The primary distinction between subordinating the claims of insiders versus noninsiders lies in the severity of misconduct required to be shown. Where the party is a noninsider, inequitable conduct must be proven with particularity. The degree of misconduct which the plaintiff must show in the case of a noninsider has been variously described as gross misconduct tantamount to fraud, misrepresentation, overreaching or spoliation.

Burner v. Security State Bank (In re Burner), 109 B.R. 216, 228 (Bankr.W.D. Tex.1989) (citations omitted); see also Badger Freightways, Inc. v. Continental Ill. Nat'l Bank & Trust (In re Badger Freightways, Inc.), 106 B.R. 971, 975-77 (Bankr.N.D.Ill.1989) (noting that a lending institution generally does not owe a fiduciary duty to its borrowing customers and requiring that the objectant show gross misconduct by the institution); Panelized Technologies, Inc. v. Tesoro Sav. & Loan Ass'n (In re Fargo Fin., Inc.), 80 B.R. 247, 253 (Bankr.N.D.Ga.1987) (same).

In this case, the trustee simply alleges that Chase's predecessor knew or should have known that the loan transaction would render Dry Wall Supply, Inc. insolvent and that it was made without adequate consideration. There simply is no allegation or evidence that Chase committed gross misconduct by financing the leveraged buy-out of Dry Wall Supply, Inc. Consequently, I affirm the bankruptcy court's ruling dismissing the trustee's equitable subordination claim not because the trustee failed to show a fiduciary relationship, *939 but because the allegations against Chase do not approach the level of gross misconduct.

The bankruptcy court's ruling granting summary judgment on the Trustee's fraudulent conveyance claim is REVERSED and REMANDED for additional proceedings.
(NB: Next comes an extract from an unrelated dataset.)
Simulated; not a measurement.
{"formula": "BaCa(CO3)2", "space_group": "P2_1/m", "property": "Seebeck coefficient against doping and temperature", "of": {"carriers": "holes"}, "method": {"name": "Boltzmann equation at a constant relaxation time, on HSE06's bands with spin–orbit coupling, as our own script fitted them to its levels and r²SCAN's", "program": "The DFT code and BoltzTraP2 26.3.1"}, "notes": ["BoltzTraP2 interpolated the bands from 164 k-points that symmetry leaves distinct, and misses further points near the edges by about 1 meV.", "Each mass is that of one parabolic band with as many holes and the same conductivity or Seebeck coefficient.", "While one sign of carrier conducts, the coefficient depends on how the relaxation time changes with energy, and not on its length. The second set of values has scattering in proportion to the density of states, which in doped crystals missed measurements by more, nearly always falling short, and sometimes had the wrong sign.", "Doping only moves the Fermi level in the static crystal's bands, which is crude at 10²¹ per cm³. Phonon drag and polarons are left out, and whether the crystal can be so doped or so heated isn't calculated.", "The remaining notes are on the crystal's structure and ground state.", "The gap in r²SCAN is typically 20 to 30% too narrow, by our tests."], "caution": "Some of these results are doubtful; see the notes after them.", "values": {"net_doping_per_cm3": [1e+18, 1e+19, 1e+20, 1e+21], "seebeck_coefficient_microvolt_per_K": {"300 K": [645, 447, 252, 79], "600 K": [723, 524, 327, 142], "900 K": [770, 571, 374, 183]}, "seebeck_coefficient_with_scattering_by_density_of_states_microvolt_per_K": {"300 K": [603, 405, 216, 59], "600 K": [684, 486, 289, 102], "900 K": [726, 528, 330, 137]}, "seebeck_coefficient_by_axis_microvolt_per_K": {"best conducting": {"300 K": [653, 455, 260, 84], "600 K": [729, 531, 333, 146], "900 K": [774, 575, 377, 185]}, "second": {"300 K": [637, 439, 244, 72], "600 K": [712, 514, 316, 131], "900 K": [760, 562, 364, 176]}, "third": {"300 K": [606, 408, 211, 63], "600 K": [714, 516, 322, 173], "900 K": [791, 593, 397, 213]}}, "conductivity_over_relaxation_time_1e18_per_ohm_m_s": {"300 K": [0.0098, 0.098, 0.96, 8.4], "600 K": [0.0085, 0.085, 0.84, 7.6], "900 K": [0.0074, 0.074, 0.73, 6.8]}, "conductivity_over_relaxation_time_by_axis_1e18_per_ohm_m_s": {"best conducting": {"300 K": [0.017, 0.17, 1.7, 16], "600 K": [0.016, 0.16, 1.6, 15], "900 K": [0.014, 0.14, 1.4, 13]}, "second": {"300 K": [0.011, 0.11, 1.1, 8.4], "600 K": [0.0087, 0.087, 0.85, 7.3], "900 K": [0.0072, 0.072, 0.71, 6.4]}, "third": {"300 K": [0.0013, 0.013, 0.12, 0.61], "600 K": [0.00086, 0.0086, 0.083, 0.7], "900 K": [0.00079, 0.0078, 0.078, 0.74]}}, "fermi_level_below_the_valence_band_top_eV": {"300 K": [-0.13, -0.07, -0.01, 0.1], "600 K": [-0.32, -0.2, -0.08, 0.08], "900 K": [-0.53, -0.35, -0.17, 0.04]}, "conductivity_mass_in_electron_masses": {"300 K": [2.9, 2.9, 2.9, 3.4], "600 K": [3.3, 3.3, 3.4, 3.7], "900 K": [3.8, 3.8, 3.8, 4.1]}, "seebeck_mass_in_electron_masses": {"300 K": [3.2, 3.2, 3.2, 2.7], "600 K": [3.0, 3.0, 2.9, 2.8], "900 K": [2.8, 2.8, 2.8, 2.8]}, "highest_power_factor_over_relaxation_time_1e10_W_per_m_K2_s": {"300 K": 7.5, "600 K": 16, "900 K": 23}, "doping_at_that_power_factor_per_cm3": {"300 K": 3e+20, "600 K": 8e+20, "900 K": 1e+21}, "seebeck_coefficient_at_that_power_factor_microvolt_per_K": {"300 K": 163, "600 K": 162, "900 K": 183}, "gap_of_these_bands_eV": 6.72}, "structure": {"cell": {"a": 6.541, "b": 5.249, "c": 8.094, "beta": 106.21}, "sites": [["Ba", "2e", 0.2102, 0.25, 0.3518], ["Ca", "2e", 0.3038, 0.25, 0.8767], ["C", "2e", 0.7478, 0.25, 0.399], ["C", "2e", 0.7531, 0.25, 0.8854], ["O", "2e", 0.64, 0.25, 0.5085], ["O", "2e", 0.9374, 0.25, 0.8638], ["O", "4f", 0.1923, 0.5382, 0.6538], ["O", "4f", 0.3475, 0.5394, 0.1064]], "relaxed_in": "r²SCAN", "starting_structure": "a measured one from the Crystallography Open Database"}, "ground_state": {"method": "r²SCAN", "program": "dft", "energy_above_hull_meV_per_atom": 0, "magnetic_order": "none"}, "notes_on_the_results": {"notes": ["The bands are r²SCAN's, corrected by a fit to HSE06's own levels at 38 k-points. Near the edges the fit misses a point that is left out of it by about 6 meV, on average.", "The bands have a gap of 6.72 eV, against a gap of 5.40 eV in r²SCAN with spin–orbit coupling.", "Within 0.3 eV of their top, the valence bands have maxima at the zone-boundary point k = (0.5, 0, 0) (one valley) and at the zone-boundary point k = (0.5, 0, −0.5) (one valley, 0.21 eV lower). Here k is in the reciprocal axes of the conventional cell. Valleys with a barrier of under 15 meV between them count as one.", "The values without an axis are for grains of all orientations side by side. In so low a symmetry the axes are the conductivity's principal ones, which are found anew at each doping and temperature. It can conduct under 5% as well along the third as it does at best, so the coefficient there is of little use.", "The highest power factor is sought among the dopings of 10¹⁷ to 10²¹ per cm³ that give the coefficient the carriers' own sign, and leave the Fermi level within 0.5 eV of the gap. At 900 K it is still rising at one of those limits."], "on_the_method": {"known_error": "In our only tests with gaps over 1 eV in r²SCAN, on three oxides and TiCoSb, whose gaps reach 2.2 eV, it fell short of all 14 measured coefficients, typically by a third."}}, "run_times": {"this_property": ["r²SCAN+SOC single point with band energies, 5 runs (20 atoms, 36 k-points): from 11 s (bands at 8 k-points) to 43 s (bands at 71 k-points) on 16 vCPUs (AMD EPYC), summing to 2.2 min.", "Gaussian-process model of a hybrid's correction to the bands, 3 runs: 1 to 2 s each on 4 vCPUs (AMD EPYC), summing to 5 s.", "HSE06+SOC single point with band energies, 2 runs (20 atoms, 18 k-points, light settings): 2.6 min (bands at 12 k-points) and 3.1 min (bands at 18 k-points) on 16 vCPUs (AMD EPYC).", "BoltzTraP2, band interpolation and Boltzmann transport (20 atoms, 10 bands, 164 irreducible k-points): 4 s on 4 vCPUs (AMD EPYC).", "BoltzTraP2, band interpolation and search for valleys (20 atoms, 10 bands, 164 irreducible k-points): 2 s on 4 vCPUs (AMD EPYC).", "Together these used 2.1 vCPU-hours."]}}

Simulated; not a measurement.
{"formula": "Nd5Sb3", "space_group": "P6_3/mcm", "property": "relaxed structure and formation energy", "method": {"name": "r²SCAN+rVV10", "program": "our DFT code", "known_error": "On compounds with a large volume per atom in our tests, it missed measured formation enthalpies by 0.06 eV per atom and volumes by 1.7% on average. Its competing phases and elements may have used one too. Put on one zero, their energies agreed within 0.13 meV per atom in nine of ten, but about one magnetic run in fifty ended in another state."}, "notes": ["A learned potential took the relaxation's first steps, and DFT finished it. No distortion of lower symmetry was looked for, except any that an order of spins or orbitals brings, so the crystal may be unstable against one.", "The values with spin–orbit coupling rest on a further run, with no atom moved. All the others leave it out. The coupling's change in the states at the Fermi level is from a coarse mesh of k-points, which in our tests left it up to 0.06 per eV per atom off.", "The hull is built from a list of measured and predicted phases of these elements, in the same method. Most of those were relaxed by a learned potential and then loosely by DFT, which in a few left the potential's cell as it was.", "The states at the Fermi level are averaged over about 0.1 eV.", "A label such as Nd1 counts that element's sites, in the structure's order.", "The formation energy is relative to double hcp Nd and rhombohedral Sb.", "Nd is calculated as trivalent, with its 4f electrons held in the core, so their moment and levels are left out. Its PAW file is pslibrary's, regenerated with an added f projector that was set by agreement with VASP.", "Holding 4f in the core leaves false steps in formation energy from one lanthanide to the next. The energy above the hull mostly cancels these steps. A frozen 4f shell overstates the lanthanides' contraction. In our r²SCAN tests against measured cells, insulators' volumes were typically 2% too large with Pr or Nd and 1 to 2% too small with Dy to Tm, against 0.5% too large with Y, La or Lu.", "Its values with spin–orbit coupling are our DFT code's without it, plus the changes that VASP finds in r²SCAN, since our DFT code can't add it with our PAW files that hold 4f electrons in the core."], "caution": "Some of these results are doubtful; see the notes after them.", "values": {"formation_energy_eV_per_atom": -1.163, "energy_above_hull_meV_per_atom": 0, "band_gap_eV": 0.0, "states_at_fermi_level_per_eV_per_atom": 0.84, "unenhanced_sommerfeld_coefficient_mJ_per_K2_per_mol_of_atoms": 1.98, "density_g_per_cm3": 7.44, "volume_Å3_per_atom": 30.32, "magnetic_order_without_4f_moments": "none", "list_of_orders": [{"order": "parallel spins (0.2 μB on Nd)", "energy_meV_per_magnetic_atom": -8.9}, {"order": "no moments", "energy_meV_per_magnetic_atom": 0}], "formation_energy_with_spin_orbit_eV_per_atom": -1.159, "band_gap_with_spin_orbit_eV": 0.0, "states_at_fermi_level_with_spin_orbit_per_eV_per_atom": 0.84, "dimensions_of_bonding": 3, "is_polar": false, "nearest_neighbours_Å": {"Nd–Sb": 3.15, "Nd–Nd": 3.24}, "neighbours": {"Nd1": "8 Nd (2 at 3.24 and 6 at 3.90 Å) and 6 Sb at 3.31 Å", "Nd2": "5 Sb (2 at 3.15, 1 at 3.39 and 2 at 3.47 Å) and 10 Nd (4 at 3.90, 4 at 3.99 and 2 at 4.04 Å)", "Sb": "9 Nd at 3.15 to 3.47 Å"}, "shortest_distances_of_other_pairs_Å": {"Sb–Sb": 3.88}, "lowest_mixture_of_other_formulas": [{"formula": "Nd2Sb", "space_group": "I4/mmm", "share_of_atoms": 0.562, "formation_energy_eV_per_atom": -1.039, "structure_is_from": "the Materials Project"}, {"formula": "Nd4Sb3", "space_group": "I-43d", "share_of_atoms": 0.438, "formation_energy_eV_per_atom": -1.275, "structure_is_from": "the Materials Project"}], "energy_above_that_mixture_meV_per_atom": -21}, "structure": {"cell": {"a": 9.304, "c": 6.471}, "sites": [["Nd", "4d", "1/3", "2/3", 0], ["Nd", "6g", 0.2509, 0, 0.25], ["Sb", "6g", 0.6151, 0, 0.25]], "relaxed_in": "r²SCAN+rVV10", "before_relaxation": {"source": "a calculated one from the Materials Project", "space_group": "P6_3/mcm", "cell": {"a": 9.344, "c": 6.536}, "sites": [["Nd", "4d", "1/3", "2/3", 0], ["Nd", "6g", 0.251, 0, 0.25], ["Sb", "6g", 0.6146, 0, 0.25]]}}, "notes_on_the_results": {"notes": ["Learned potentials relaxed some other structures of this formula and put them higher, and DFT didn't calculate them, so one may still be lower. The nearest is in space group Pnma, and is estimated to lie about 20 meV per atom higher.", "The relaxed crystal is itself among the listed phases, one from the Materials Project, and the Materials Project or the COD lists a sample in its space group.", "This is the lowest state found from 14 collinear starts. The list's distances and energies, per magnetic atom, are from rougher runs with fewer k-points, on the structure relaxed from parallel spins. The differences below zero are too small for those runs to tell, and weren't followed up. The atoms that count as magnetic here are 2/5 of the Nd."]}, "run_times": {"relaxation_and_ground_state": ["Our DFT code, r²SCAN+rVV10 single point, 2 runs (16 atoms): 18 s (96 k-points, light settings) and 67 s (36 k-points, spin-polarised) on 4 vCPUs (AMD EPYC).", "Our DFT code, r²SCAN+rVV10 single point, 35 runs: from 9 s (16 atoms, 216 k-points) to 6.0 min (32 atoms, 144 k-points, spin-polarised) on 16 vCPUs (AMD EPYC), summing to 45 min.", "Our DFT code, r²SCAN+rVV10 relaxation, 3 runs (16 atoms): from 16 s (96 k-points, 4 steps) to 89 s (288 k-points, spin-polarised, 3 steps) on 16 vCPUs (AMD EPYC), summing to 2.7 min.", "Our DFT code, r²SCAN+rVV10 single point, 2 runs (16 atoms, 216 k-points, spin-polarised): 4.0 to 4.5 min each on 16 vCPUs (AMD EPYC).", "Our DFT code, r²SCAN+rVV10 single point with band energies (16 atoms, 150 k-points, bands at 68 k-points): 21 s on 16 vCPUs (AMD EPYC)."]}}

Its decision granting summary judgment on the Trustee's equitable subordination claim is AFFIRMED for the reasons stated above. After the hearing on this matter, the Trustee also moved for leave to file a Statement of Additional Authorities. That motion is GRANTED.


[1] The record is unclear whether the transfer occurred on February 13, 1983 or on February 17, 1983. In either case, resolution of this issue is not dispositive on this appeal.

[2] The trustee also argues that § 108(a) of the Code grants him an additional two year extension of time to bring this action. However, by its express terms, this section applies only to actions which the debtor could commence pre-petition. It is therefore inapplicable to the trustee's action under § 544(b), in which the trustee asserts a claim as a putative creditor. See Castlen v. Ohio Valley Nat'l Bank (In re Wilson), 106 B.R. 125, 126 (Bankr.W.D.Ky. 1989).

[3] Neither element under § 546(a) would bar the trustee's action in this case. The trustee was appointed on July 8, 1986 (less than two years before the action was commenced) and the case was not closed or dismissed at the time the action was brought.

[4] Defendant Haligas asserts that if I reverse the bankruptcy court's ruling on the statute of limitations question, there are adequate alternative grounds in the record upon which to grant summary judgment. In particular, Haligas argues that there are no material issues of fact as to the absence of a bona fide creditor as of the time of the fraudulent conveyance, that the debtor was not rendered insolvent by the transaction, and that it had no intent to hinder, delay or defraud its creditors. In my opinion, the record reveals disputed issues of fact as to each of these matters, and I therefore remand for further proceedings.

[5] The parties have not cited nor have I located other cases in which the Tenth Circuit has considered the doctrine of equitable subordination.